YOUR INSTRUCTIONS: From the records below, transcribe only the lines running from the one with "of 633 nm |" through the one with "MACE-MPA-0 (machine-learned potential) predicts". Keep both of those end lines.

DATA TO PROCESS:
* * *

Computed values

crystal & symmetry & case & method & remark & result & lab value \\
\hline
Pt1 Ru2 W1 & #63 & - & r²SCAN+SOC & - & mean density of states in a window of roughly ±0.4 eV centred on E$_F$ 0.497 states/eV per atom & - \\
Y3Cu4Si2 & C2/m & - & HSE06 & - & mean density of states in a window of roughly ±0.2 eV centred on E$_F$ 0.303 states/eV per atom & - \\
Cu1 Se1 Tl1 & #129 & - & HSE06 & - & computed energy gap 0.4 eV & Cu1 Se1 Tl1 (P4/nmm): band gap = 0.56 eV (polycrystal, doped, Arrhenius fit of Hall carrier density) \\
La2 N3 Ru1 & #71 & neutral point defect $\mathrm{V_{La}}$, 30-atom cell, μ$_i$ = μ$_i$(pure element) & PBEsol & - & defect formation energy 6.8 eV & - \\
Ir1 Nb3 & #223 & point defect $\mathrm{Lu_{Nb}}$, with 4.17% lutetium & PBEsol & - & mean density of states in a window of roughly ±0.4 eV centred on E$_F$ 0.737 states/eV per atom & - \\
Ti3Ni4 & R-3 & Rh substituting for Ti, 1 in 12 & r2SCAN & - & mean density of states in a window of roughly ±0.4 eV centred on E$_F$ 0.767 states/eV per atom & - \\
VMoF6 & R-3 & - & r²SCAN+rVV10 & - & maximum spin magnetic moment on a single atom 1.938 μB & - \\
O2 Si1 & #4 & point defect $\mathrm{Pd_{Si}}$ (site 2 of 2), 1 of 16 replaced & PBEsol & - & average of the 4 shortest interatomic distances from the doping site 1.903 Å; volumetric strain based on volume per atom -1.573 % & - \\
Ba2RhNi & R3m & (11-20) surface, 6.4 Å film & PBEsol & doubtful & magnetic moment per atom 0.0 μB per atom & - \\
BaCuSb & P63/mmc & (11-20) surface, 4.5 Å film & PET-OMat-S (machine-learned potential) & - & surface energy σ 0.5 J/m2 & - \\
P2 Pd1 Rh1 Sr1 & #119 & - & OFR2 & - & mean density of states in a window of roughly ±0.2 eV centred on E$_F$ 0.642 states/eV per atom & - \\
(100)-oriented Cu1 In3 La1 surface & #107 & d$_{slab}$ = 4.5 Å & PBEsol & - & electron work function 4.1 eV & - \\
Computed values

r²SCAN run on Ti2VIr in P42/mmc finished: largest sphere-integrated spin magnetic moment = 0.29 Bohr magnetons, avg. spin splitting (VBM − 1 eV to VBM) = 0.058 eV, average spin splitting in the lowest 1 eV of unoccupied states = 0.097 eV, E(best non-AM order) − E(best AM order) = 1.1 meV per magnetic atom
r²SCAN run on Sc2ZrSnC in P4/mmm finished: shear modulus of elasticity = 86.4 GPa, Young's modulus of elasticity = 209 GPa, lateral contraction ratio ν = 0.21, ρ = 5.57 g cm⁻³, bulk modulus = 119 GPa, universal anisotropy = 0.08
r²SCAN run on Ti6NS2 in C2/m finished: unscreened Drude plasma energy = 2.58 eV, smallest eigenvalue of the unscreened plasma frequency tensor = 2.23 eV, lowest volume plasmon energy Ep = 20.27 eV, localized surface plasmon resonance quality factor −ε1/ε2 at 633 nm = 0.04, solar absorptivity of the opaque material = 41 %, visible light transmission (VLT) through a 10 nm film = 21 %
r²SCAN run on LaPdGa3 in Cmcm finished: elastic constant C11 = 147 GPa, elastic constant C12 = 66.3 GPa, elastic constant C13 = 71.3 GPa, elastic constant C22 = 155 GPa, elastic constant C23 = 62.9 GPa, elastic constant C33 = 139 GPa
r2SCAN shifted to the HSE06 gap run on Eu2H3Cl in P-3m1 finished: calculated absorption onset energy minus bandgap = 0.37 eV, E_onset (direct absorption, α = 10/μm) = 2.24 eV, direct absorption coefficient at 589 nm = 7.8 per μm, ideal solar conversion efficiency of a 0.5 micron thick PV cell without phonon-assisted absorption = 21.4 %
r²SCAN run on Co2Ni13 in P-1 finished: average atomic basin volume of cobalt from Bader analysis = 10.3 Å3, average atomic basin volume of nickel from Bader analysis = 10.6 Å3
r2SCAN+rVV10 run on InBi in Fm-3m finished: V/N = 30.1 A^3/atom; vs expt.: InBi (P4/nmm): volume = 29.88 Å³/atom (diffraction)
r2SCAN+U run on FeSb3(PO4)6 in R3 finished: V/N = 13.1 A^3/atom
r²SCAN run on MnPd2Cu2Au in Pmc21 finished: gold 5d occupation number per atom = 9.7, occupied Au 5d band center relative to the Fermi level = -5.04 eV
r2SCAN+rVV10 run on RbLiReCl6 in P-31c finished: E_hull = 36 meV/atom, cohesive energy Ec = 3.56 eV atom⁻¹, ρ = 3.22 g cm⁻³, DFT+SOC formation energy = -1.515 eV atom⁻¹
r2SCAN+rVV10 run on LiHI3 in P-1 finished: effective electron mass at 3° to the [110] direction = 2.1 mₑ, effective electron mass at 12° to the [1−10] direction = 4.0 mₑ, electron effective mass at 3° from the normal to the ab plane = 36 mₑ
r²SCAN run on Y6Ge2AsS3 in C2/m finished: yttrium 4d occupation number per atom = 2.0, germanium 4s occupation number per atom = 1.3, occupied Ge 4s band center relative to the Fermi level = -8.22 eV, germanium 4p occupation number per atom = 3.2, occupied Ge 4p band center relative to the Fermi level = -1.73 eV, arsenic 4s occupation number per atom = 1.5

Simulation summary

1. Zr$_4$Ru$_3$Ir [#47]: r²SCAN ε$_2$^inter(3 eV) 18, ε$_2$^inter(5 eV) 14
2. Ca5Pd6Ge6 [Im-3m]: r²SCAN ε$_2$^inter(3 eV) 9.5, ε$_2$^inter(5 eV) 5.8
3. MgNi$_3$B$_2$ [#181]: r²SCAN ε$_2$^inter(3 eV) 11, ε$_2$^inter(5 eV) 8.3
4. YbF$_2$ [#136]: r²SCAN ε$_2$^inter(0.5 eV) 0.91, ε$_2$^inter(0.75 eV) 0.32, ε$_2$^inter(1 eV) 0.20, ε$_2$^inter(1.25 eV) 0.17, ε$_2$^inter(1.5 eV) 0.17, ε$_2$^inter(2 eV) 0.32
5. Mn2NiCuSb2 [R3m]: r²SCAN ε$_2$^inter(3 eV) 18, ε$_2$^inter(5 eV) 9.8
6. LuNi2Ge2 [I4/mmm]: r²SCAN ε$_2$^inter(0.5 eV) 52, ε$_2$^inter(0.75 eV) 35, ε$_2$^inter(1 eV) 23, ε$_2$^inter(1.25 eV) 14, ε$_2$^inter(1.5 eV) 11, ε$_2$^inter(2 eV) 9.7
7. V$_5$W$_{11}$ [#123]: r²SCAN ε$_2$^inter(3 eV) 21, ε$_2$^inter(5 eV) 23
8. LaNiC [#131]: r²SCAN ε$_2$^inter(0.5 eV) 11, ε$_2$^inter(0.75 eV) 21, ε$_2$^inter(1 eV) 27, ε$_2$^inter(1.25 eV) 18, ε$_2$^inter(1.5 eV) 15, ε$_2$^inter(2 eV) 12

DFT-r2SCAN run on a Si dangling bond (backed by three C) near the interface of Al2O3 on 4H-SiC(0001), 0.8 Å into the 4H-SiC from interface 1, the Si face, (0001), of 4H-SiC against Al2O3, total charge +1, reaction: Si-H → bare Si + H in a nearby bond (remark: one path at one site in one model; the same calculation in HSE06 missed its lab check) finished: energy of the transition state relative to the neutral passivated site alone and a hole at the valence edge of 4H-SiC = 2.68 eV
HISS run on •C≡Si3 defect near the interface of SiO2 on polar-face 4H-SiC in model 3, 0.8 Å into the 4H-SiC from interface 2, the C face, (000-1), of 4H-SiC against SiO2, total charge +1, reaction: C-H → bare C + H in a nearby bond (remark: one path at one site in one model; the bonds that change differ from those named; the same calculation in HSE06 missed its lab check) finished: energy of the transition state relative to the neutral passivated site alone and a hole at the valence edge of 4H-SiC = 3.10 eV, energy of the final state relative to the neutral passivated site alone and a hole at the valence edge of 4H-SiC = 2.13 eV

Calculated properties

crystal & space group & system & theory & remark & result & experiment \\
\hline
rutile tin(IV) oxide & P4$_2$/mnm, No. 136 & - & rigid-ion Morse (force field) & - & atomic volume 12.0 A^3/atom & volume = 11.92 Å³/atom (diffraction) \\
ordered Hf$_{0.5}$Zr$_{0.25}$Ti$_{0.25}$S$_2$ & P2/m, No. 10 & -3% biaxial strain parallel to (001) & GGA-PBE & doubtful: the gap is so narrow that the bands may be crossed or inverted & computed smallest direct gap 0.155 eV & - \\
Si$_2$GeO$_6$ & C222, No. 21 & +1.2% biaxial strain parallel to (100) & rigid-ion Morse (force field) & - & atomic volume 15.1 A^3/atom & - \\
CoPt$_2$Si$_6$ & Immm, No. 71 & - & GGA-PBEsol & - & atomic volume 14.7 A^3/atom & - \\
rock salt aluminium nitride & - & - & LDA & - & mean high-frequency relative permittivity 4.954; orientationally averaged refractive index in the long-wavelength limit 2.226; n$_e$ − n$_o$ 0.000 & AlN (P63mc): electronic permittivity = 4.6, refractive index = 2.15 (at 413.3 nm) \\
FePdB$_2$ & I$\bar{4}$m2, No. 119 & - & MACE-MPA-0 (machine-learned potential) & - & atomic volume 9.2 A^3/atom & - \\
scandium orthoaluminate & R3, No. 146 & - & SevenNet-0 (machine-learned potential) & - & enthalpy of formation -3.20 eV per atom & - \\
ZrTi$_2$TaVN$_5$ & Imm2, No. 44 & -3% axial strain in the [001] direction & GGA-PBE & - & N(E) within ~0.2 eV of E$_F$ 0.520 states/eV per atom; spin polarisation in the vicinity of the Fermi level 18.92 %; largest single-site spin moment (m$_{max}$) 1.034 Bohr magnetons; strain-induced change in total energy 11.26 meV/atom; uniaxial stress (+ tensile, − compressive) -11.75 GPa & - \\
Simulation summary

* SnCdZnGeAs4 in P1: DFT-r2SCAN cell volume per atom 25 A^3/atom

Simulation summary

YWN3 in R3c
functional: r2SCAN meta-GGA
formation enthalpy: -1.18 eV atom⁻¹

actinium silicide (AcSi<sub>3</sub>) in P6<sub>3</sub>/mmc
functional: r2SCAN meta-GGA
formation enthalpy: -0.33 eV atom⁻¹

calcium zinc gallium germanide (CaZn<sub>4</sub>Ga<sub>2</sub>Ge<sub>2</sub>) in P4/mmm
functional: r2SCAN meta-GGA
formation enthalpy: -0.12 eV atom⁻¹

Na-Mg-Bi compound NaMgBi in Cmc2<sub>1</sub>
functional: r2SCAN+rVV10
formation enthalpy: -0.48 eV atom⁻¹

sodium lithium iodide (NaLi<sub>3</sub>I<sub>4</sub>) in Pca2<sub>1</sub>
functional: r2SCAN+rVV10
formation enthalpy: -1.36 eV atom⁻¹

GaAlTeO<sub>6</sub> in P312
functional: DFT (PBE)
formation enthalpy: -1.68 eV atom⁻¹

rhombohedral rubidium germanium iodide
functional: r2SCAN+rVV10
formation enthalpy: -0.86 eV atom⁻¹

yttrium bismuth selenide (YBiSe) in P4/nmm
functional: r2SCAN+rVV10
formation enthalpy: -1.42 eV atom⁻¹

Ge<sub>2</sub>AsSeCl<sub>3</sub> in Pm
functional: r2SCAN meta-GGA
formation enthalpy: -0.65 eV atom⁻¹

Ni2F5 in Cmmm
functional: r2SCAN+U
formation enthalpy: -1.98 eV atom⁻¹

yttrium cobalt oxide (YCo<sub>3</sub>O<sub>6</sub>) in C2/m
functional: r2SCAN meta-GGA
formation enthalpy: -1.96 eV atom⁻¹

Te<sub>3</sub>SeO<sub>8</sub> in P2<sub>1</sub>
functional: r2SCAN+rVV10
formation enthalpy: -1.03 eV atom⁻¹

beta-zirconium monosilicide in Cmcm
functional: DFT (PBE)
formation enthalpy: -0.95 eV atom⁻¹
expt.: ZrSi (FeB type, Pnma): formation enthalpy -37 kcal/mol, or -0.802 eV/atom (298 K)

zirconium tantalum carbide (ZrTa<sub>5</sub>C<sub>3</sub>) in P31m
functional: r2SCAN meta-GGA
formation enthalpy: -0.67 eV atom⁻¹

Pt-Be-Zn compound PtBeZn in P4/nmm
functional: r2SCAN meta-GGA
formation enthalpy: -0.50 eV atom⁻¹

barium indium antimonide (BaIn<sub>6</sub>Sb<sub>2</sub>) in P4/mmm
functional: r2SCAN meta-GGA
formation enthalpy: -0.27 eV atom⁻¹

NaPF<sub>6</sub> (sodium hexafluorophosphate) in P4<sub>2</sub>/mcm
functional: r2SCAN meta-GGA
formation enthalpy: -2.94 eV atom⁻¹

rhodium tantalum oxide (RhTaO<sub>4</sub>) in P-42<sub>1</sub>m
functional: r2SCAN+rVV10
formation enthalpy: -2.24 eV atom⁻¹

LiYPd in P-62m
functional: r2SCAN meta-GGA
formation enthalpy: -0.58 eV atom⁻¹

In(NO2)Cl2 in Cmcm
functional: rev-vdW-DF2
formation enthalpy: -0.81 eV atom⁻¹

alpha-calcium silicon nitride
functional: r2SCAN meta-GGA
formation enthalpy: -1.43 eV atom⁻¹

RbZnAsO<sub>4</sub> in P2<sub>1</sub>
functional: r2SCAN meta-GGA
formation enthalpy: -1.74 eV atom⁻¹

HgBr (mercurous bromide) in I4/mmm
functional: HSE06+D3
formation enthalpy: -0.49 eV atom⁻¹
expt.: formation enthalpy -207 kJ/mol for Hg2Br2, or -0.536 eV/atom (tetragonal)

scandium hafnium selenide (Sc<sub>2</sub>HfSe<sub>4</sub>) in C2/m
functional: r2SCAN+rVV10
formation enthalpy: -1.75 eV atom⁻¹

Calculated properties

At the r2SCAN level, AlSb(110) covered by RhPb2 shows an interface energy of 0.32 J/m². At the r2SCAN level, Pb on InAs(001) shows an interface energy of 0.46 J/m². At the r2SCAN level, TiB on β-Ga2O3(100) shows an interface energy of -0.93 J/m². At the r2SCAN level, TaSi2 on Si(001), with segregated Al shows an interface energy of 1.54 J/m². At the r2SCAN level, MoAl5 on GaN(0001) shows an interface energy of -0.37 J/m². According to r2SCAN, YSe on AlN(0001) has an interface energy of 1.46 J/m². At the r2SCAN level, Si(111) covered by NiSi, with interfacial Se shows an interface energy of 1.06 J/m². At the r2SCAN level, AlN(0001) covered by NiZn shows an interface energy of 2.02 J/m². According to r2SCAN, CdZnTe2(110) covered by NiSi has an interface energy of 1.35 J/m². At the r2SCAN level, GaN(000-1) covered by Ni3Sb shows an interface energy of 1.55 J/m². At the r2SCAN level, GaP(001) covered by RuO2 shows an interface energy of -1.42 J/m². At the r2SCAN level, Ru2Si on AlGaN2(10-10) shows an interface energy of 2.00 J/m².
| crystal | symmetry | functional | ε′(633 nm) | imaginary part of the dielectric constant at a wavelength of 633 nm |
|---|---|---|---|---|
| cubic TiCoRhGe | F-43m | r²SCAN | 28 | 16 |
| tetragonal Sc2Ru | I4/mmm | r²SCAN | 0.94 | 14 |
| tetragonal Au8Si | I4/mmm | r²SCAN | -14 | 8.7 |
| hexagonal CaLaRh4In2 | P-6m2 | r²SCAN | -3.9 | 20 |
Calculated properties

MACE-MPA-0 (machine-learned potential) predicts that LiSb3O4Cl2 (Amm2) has an atomic volume of 17.2 Å^3/atom.
PBEsol predicts that Ba2SrNa (Cmmm) (on the lattice of Ba2SrCa) has an electron-phonon mass enhancement parameter λ of 0.447 and an electron mean free path at 300 K of 4.042 nm.
r2SCAN gives Hg2Zn3S2Te3 (Imm2) (-2% axial strain in the [100] direction) a strain energy E_s of 2.149 meV/atom and a uniaxial stress σ (positive in tension) of -1.272 GPa.
HSE06 gives InAl3N4 (Amm2) (-1.6% uniaxial strain along [100]) a calculated lowest direct band-gap energy E_dir of 3.120 eV.
r2SCAN gives In3AlSb2As2 (R3m) ((0001) biaxial strain, ε = +2.4%) a mean density of states in a window of roughly ±0.2 eV centred on E_F of 0.030 states/eV per atom, a strain energy E_s of 11.08 meV/atom and a mean in-plane normal stress in the tension-positive convention of 2.355 GPa.
r2SCAN gives Pb2Cd2SeTe3 (Pm) a directionally averaged hole effective mass (harmonic mean) of 0.695 m_e.
PBEsol predicts that NiAu3 (P4/mmm) has a mean density of states in a window of roughly ±0.2 eV centred on E_F of 0.627 states/eV per atom, an average Fermi velocity of 4.271 10⁵ m/s, an isotropically averaged Drude plasma energy of 5.854 eV, an ab-plane unscreened plasma frequency of 5.796 eV, a c-axis Drude plasma frequency of 5.967 eV and a ρ × λ (directional average) of 10.05 10⁻¹⁶ Ω m².
r2SCAN+D4 gives ZnAlBO4 (I-4) (remark: without LO-TO splitting) a top zone-centre optical mode of 941 cm⁻¹.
When Hf₂Ni₃CuGa₂ (space group P3m1, #156) is calculated with PET-OMat-S (machine-learned potential), the compression modulus is 147 GPa. We ran PBEsol on La₃ZnN (space group P4/mmm, #123) and found that its compression modulus is 62 GPa. When LaPtSn2Si (space group I4mm) (on the lattice of LaPtGe2Si) is calculated with r2SCAN, the compression modulus is 185 GPa. We ran HSE06 on Y₃Ru₂Al (space group P4/mmm, #123) (on the lattice of Y3Ru2In) and found that its compression modulus is 77 GPa. We ran HSE06 on Mg2Al6N (space group Fm-3m) (on the lattice of Mg2Sc6N) and found that its compression modulus is 7 GPa. We ran PET-OMat-S (machine-learned potential) on KRbCd₂Ru₂Cl₁₂ (space group C2, #5) and found that its compression modulus is 16 GPa. When C₁₆H₁₀CdN₄O₂ (space group P-1, #2) is calculated with rVV10, the compression modulus is 19 GPa. We ran PBEsol on Au₃Ag (space group I4/mmm, #139) and found that its compression modulus is 161 GPa. We ran PET-OMat-S (machine-learned potential) on Cd₂Hg₂SeTe₃ (space group Cm, #8) and found that its compression modulus is 36 GPa. When C₄H₆O₂Te₂ (space group P-1, #2) is calculated with rVV10, the compression modulus is 12 GPa. When Ta₂Cu₂C (space group R-3m, #166) is calculated with PBEsol, the compression modulus is 192 GPa. We ran SevenNet-l3i5 (machine-learned potential) on YVO₃ (space group Pm-3m, #221) and found that its compression modulus is 159 GPa. We ran PET-MAD-S 1.6+D3(BJ) (machine-learned potential) on RbPbBi (space group P6₃mc, #186) and found that its compression modulus is 21 GPa. When TaAu6Sb (space group P4/mmm) (on the lattice of TaPd6Sb) is calculated with PBEsol, the compression modulus is 333 GPa. We ran PET-OMAD-S (machine-learned potential) on PbO (space group Fm-3m, #225) and found that its compression modulus is 85 GPa. Experiment gives PbO (massicot (β-PbO), Pbcm) a bulk modulus of 23 GPa (298 K, isothermal). When TiC (space group P6₃/mmc, #194) is calculated with PET-MAD-S 1.6 (machine-learned potential), the compression modulus is 230 GPa. Measurements on TiC (Fm-3m) find a bulk modulus of 241 GPa (single crystal, 298 K).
Calculated properties

## ferroelectric orthorhombic HfO$_{2}$, biaxially strained by +2.4% in the (001) plane
DFT (PBEsol) results
directionally averaged hole effective mass (harmonic mean): 1.892 m_e
mean in-plane normal stress in the tension-positive convention: 10.22 GPa

## tin indium telluride (SnIn$_{2}$Te$_{4}$) in I$\bar{4}$m2
PET-OMAD-S (machine-learned potential) results
minimum optical phonon frequency ω$_{min}$ at the Γ point (imaginary modes negative): -41.68 1/cm

## LiCa$_{2}$Mg intermetallic in Fm$\bar{3}$m, (001)-plane biaxial strain: -1.5%, cell clamped out of plane
DFT (PBEsol) results
mean density of states in a window of roughly ±0.2 eV centred on E$_{F}$: 1.091 states/eV per atom
average band velocity magnitude at E$_{F}$: 4.323 10⁵ m/s

## hafnium chromium nitride (Hf$_{2}$CrN$_{3}$) in I4/mmm
PET-OMat-S (machine-learned potential) results
polycrystalline shear modulus in the Voigt-Reuss-Hill approximation: 130.6 GPa
isotropic Young's modulus in the Voigt–Reuss–Hill (VRH) scheme: 331.0 GPa
stiffness matrix element C11: 441.1 GPa
stiffness matrix element C12: 160.7 GPa
stiffness matrix element C13: 132.3 GPa
stiffness matrix element C33: 409.7 GPa

## LiHS in Ama2
DFT (PBEsol) results
ε(0): 5

## MnNiP in P-62m, +0.8% biaxial strain in the (0001) plane
DFT (PBE) results
mean density of states in a window of roughly ±0.2 eV centred on E$_{F}$: 0.673 states/eV per atom
spin polarisation near the Fermi level: -56.89 %
maximum atom-resolved spin moment: 2.340 μ_B
ΔE vs. the undeformed cell: 1.506 meV per atom
mean in-plane normal stress in the tension-positive convention: 2.237 GPa

## SnZnTe2 in P-6m2
rev-vdW-DF2 results
mass density: 4.845 g/cm3
nearest-neighbor distance averaged over all atoms: 2.763 Å
cell parameter a: 4.284 Å
c: 18.95 Å
mean first-shell distance at the Te site: 2.796 Å

## V2Nb3Ta2C7 in R3m, -1% uniaxial strain along [0001]
DFT (r2SCAN) results
mean transverse normal strain: 0.278 %

## rutile WO2 in P42/mnm
revPBE results
mean density of states in a window of roughly ±0.2 eV centred on E$_{F}$: 0.315 states/eV per atom

## SnGaSbTe$_{4}$, 2D form
DFT (PBE) results
nearest-neighbor distance averaged over all atoms: 2.995 Å
out-of-plane distance between the outermost atoms: 10.77 Å
cell parameter a: 4.284 Å
average Ga-site bond length (6 nearest neighbors): 2.960 Å

## SnSiO$_{4}$ in P2, biaxially strained by +1.6% in the (100) plane
MACE-MPA-0 (machine-learned potential) results
V/N: 15 Å³/atom

## InGaN2 in P3m1
PBE+D3(BJ) results
remark: without LO-TO splitting
highest Γ-point phonon frequency: 643 1/cm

* * *

FINISHED EXERCISE:
| crystal | symmetry | functional | ε′(633 nm) | imaginary part of the dielectric constant at a wavelength of 633 nm |
|---|---|---|---|---|
| cubic TiCoRhGe | F-43m | r²SCAN | 28 | 16 |
| tetragonal Sc2Ru | I4/mmm | r²SCAN | 0.94 | 14 |
| tetragonal Au8Si | I4/mmm | r²SCAN | -14 | 8.7 |
| hexagonal CaLaRh4In2 | P-6m2 | r²SCAN | -3.9 | 20 |
Calculated properties

MACE-MPA-0 (machine-learned potential) predicts that LiSb3O4Cl2 (Amm2) has an atomic volume of 17.2 Å^3/atom.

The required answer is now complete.